I introduced my year 8 class to their first PBL style project on Friday – we’re going to be working together to build a museum style exhibition on life in Tudor Wales.

I started by explaining that I was going on a mystery holiday and wanted some help as I could ask 5 questions to help me pack. They brainstormed in groups and we got a selection on the board, which I then answered with info about Tudor Wales and asked if they could guess where I was going!

I then explained the project, why I was doing, and the difference between what I had done in the past and what I was proposing now. We took a vote as to which they wanted to do – the old version, or the new, and the voting was unanimous in favour of the project.

I then handed out the textbooks and gave them 25 minutes to come up with a list of possible topics or questions, while I went round and talked to them, set a few on the right lines (mostly of focus – lots wanting to talk about Henry and the six wives) and answered some questions.

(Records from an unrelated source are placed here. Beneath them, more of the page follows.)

Computed values

Hf on Si's site next to interstitial O in α-quartz SiO2 (P3221) (charge -2, C1 symmetry, atom: the defect's O, with 1 Si and 1 Hf as neighbours) was studied in HSE06 at r2SCAN's lattice, where its single-atom (Einstein) wavenumber (stiffest axis, with all other atoms held) equals 796 cm-1.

Calculations on Ba2Au4ZnGaIn2 [C222, orthorhombic] with SOGGA yield a ΔE_f of -0.5 eV/atom.
With optPBE-vdW, we obtain for Ag3Al [Cmmm, orthorhombic] (remark: without LO-TO splitting) a highest-frequency Γ mode without LO–TO splitting of 195 cm-1.
Calculations on RbMgAsBrCl5 [P1, triclinic] with evGW0@r2SCAN yield a calculated E_gap of 5.9 eV.
With PBEsol+D3(BJ), we obtain for laughing gas [Pnma, orthorhombic] (at p = 4 GPa) an atomic volume of 12 Å3/atom.
Calculations on NbZr2C [Cmcm] with PET-OMat-S (machine-learned potential) yield an atomic volume of 17 Å3/atom.
With rVV10, we obtain for PtPbSeTe [Amm2] a ΔE_f of -0.2 eV/atom.
With HSE, we obtain for MgH2CdO2Cl2 [P3m1] a ΔE_f of -1.5 eV/atom.
With r2SCAN+D3(BJ), we obtain for In2Ga2S3Se [R3m, rhombohedral] (biaxially strained by +2% in the (0001) plane) (remark: without LO-TO splitting) a highest-frequency Γ mode without LO–TO splitting of 312 cm-1.
With r2SCAN+SOC, we obtain for Pd2HgCu3 [P4/mmm, tetragonal] a ΔE_f of -0.1 eV/atom.
Calculations on CdZn4Te5 [R3m, rhombohedral] with PET-OMAD-S (machine-learned potential) (remark: without LO-TO splitting) yield a highest-frequency Γ mode without LO–TO splitting of 198 cm-1.
With GGA-PBEsol, we obtain for TiRh7 [Fm-3m, cubic] (biaxially strained by +2% in the (001) plane) (remark: without LO-TO splitting) a highest-frequency Γ mode without LO–TO splitting of 254 cm-1.
With r2SCAN+D3(BJ), we obtain for Sr6CuN [C2/m, monoclinic] an atomic volume of 38 Å3/atom.
With r²SCAN, we obtain for BaAgGa6 [P4/mmm, tetragonal] a ΔE_f of -0.3 eV/atom.
Calculations on MoAu5 [P2/m, monoclinic] with EAM (force field) yield an atomic volume of 17 Å3/atom.
Calculations on SrCu2Te2 [I4/mmm, tetragonal] with r²SCAN yield a ΔE_f of -0.7 eV/atom.
Calculations on MgLu2SnO6 [R-3, rhombohedral] (in the MgLa2SnO6 lattice) with HSE06+BSE yield a real part of the complex refractive index at 589 nm with excitonic effects of 2.068.
With DD-RSH-CAM, we obtain for Ga2AlBP4 [Amm2, orthorhombic] (-1.5% strain applied along the [010] axis) a calculated E_gap of 1.6 eV.
With v2-sregTM, we obtain for CsK2OCl [P4/mbm, tetragonal] an effective mass of electrons of 0.39 m₀.
Calculations on Al3As3Si3SeS2 [P31m, trigonal] with SCAN+rVV10 yield an effective mass of electrons of 0.50 m₀.
With WC, we obtain for InAl2N3 [P3m1, trigonal] (+2% strain along [0001], no Poisson relaxation) a calculated direct gap E_g,dir of 0.911 eV.
With LDA, we obtain for diphosphorus trisulfide [Pnma, orthorhombic] a directionally averaged hole effective mass (harmonic mean) of 0.604 m₀.
Calculations on Sr3Ca3CoCu2Al3 [Cm, monoclinic] (at p = 1 GPa) with HSE yield an atomic volume of 30 Å3/atom.
Calculations on ScAlN2 [P3m1, trigonal] (biaxially strained by -1.6% in the (0001) plane) with r²SCAN yield a calculated direct gap E_g,dir of 3.344 eV.
With GGA-PBEsol, we obtain for WNbRuCu [P2/m, monoclinic] a ν_H of 0.344, a polycrystalline longitudinal sound velocity of 5.416 km s⁻¹, an aggregate shear-wave velocity V_S of 2.644 km s⁻¹ and a θ_D^el of 362.9 K.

| Formula | Symmetry | Functional | Electron effective mass m* [m_e] |
|---|---|---|---|
| KLi2Sb | No. 59 | DFT (PBEsol) | 0.25 |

Crystal & System & Method & Remark & Isotropic ²⁹Si hyperfine coupling a [MHz] & Axial ²⁹Si hyperfine coupling b (A∥ = a + 2b) [MHz] \\
\hline
Si (silicon) & tin substitutional adjacent to the silicon self-interstitial, charge +1, spin 1/2, about Cs symmetry, nucleus: Si with 4 Si at 2.35 to 2.36 Å, 4.5 Å from the atom with the most spin, mean of 2 alike & r²SCAN on HSE06 geometries & this charge is never the stable one; the isotropic part lacks core polarization & -67.0 & -2.23 \\
4H-silicon carbide & chlorine dopant on a carbon site adjacent to a vacancy on the carbon sublattice, 4H polytype, charge +2, spin 1/2, on the quasi-cubic site of C and the quasi-cubic site of C, about C1 symmetry, nucleus: Si with 3 C at 1.87 to 1.90 Å and 1 Si at 2.65 Å, with the most spin & DD-PBE0 on HSE06 geometries & the isotropic part lacks core polarization & -235 & -31.3 \\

We then started feeding back to the board, and turning topics into enquiry questions – From ‘Tudor food’ to ‘What did people eat in Tudor times’ etc etc. This also allowed us to talk about the difference between closed and open questions, and unanswerable questions (‘How many pets did they keep in Tudor times?).

So far so good, but at one point something happened that I wasn’t expecting.

One of the girls asked a question along the lines of ‘did they go on dates?’ which we reworded as ‘How did people get together’. For some reason that seemed to open the flood gates to much more genuine questions, rather than ones culled from text books topics, including ‘Did they have condoms in Tudor times?’ and ‘Could you be gay in Tudor times?’.

Writing it down now doesn’t quite do justice to the buzz that seemed to in the room. And this was Friday last lesson! The reality that they could genuinely ask questions and be rewarded for it, rather than playing ‘guess what the teacher wants’ seemed to be genuinely liberating, for them and me.

Someone later commented that it was the kind of feeling you wish you could bottle. I know there are going to be plenty of missteps along the way, but for a first step on the road this was way better than I was hoping.

Even Better If…

In the cold light of reflection there were two things I would have changed. Both to do with the way I want to try and use exercise books this year. The first was that I got them to draft their questions in the back of their books. In hindsight, this is a key part of the process and deserves to be recorded as such. There will be no more ‘back of the books’ work.
The second was that I messed up the timing so they didn’t fill in their logbooks[1. I’ve got them to leave the first few pages free to keep a summary record of each lesson. Note to self: Blog about this]. This is something I need to work on.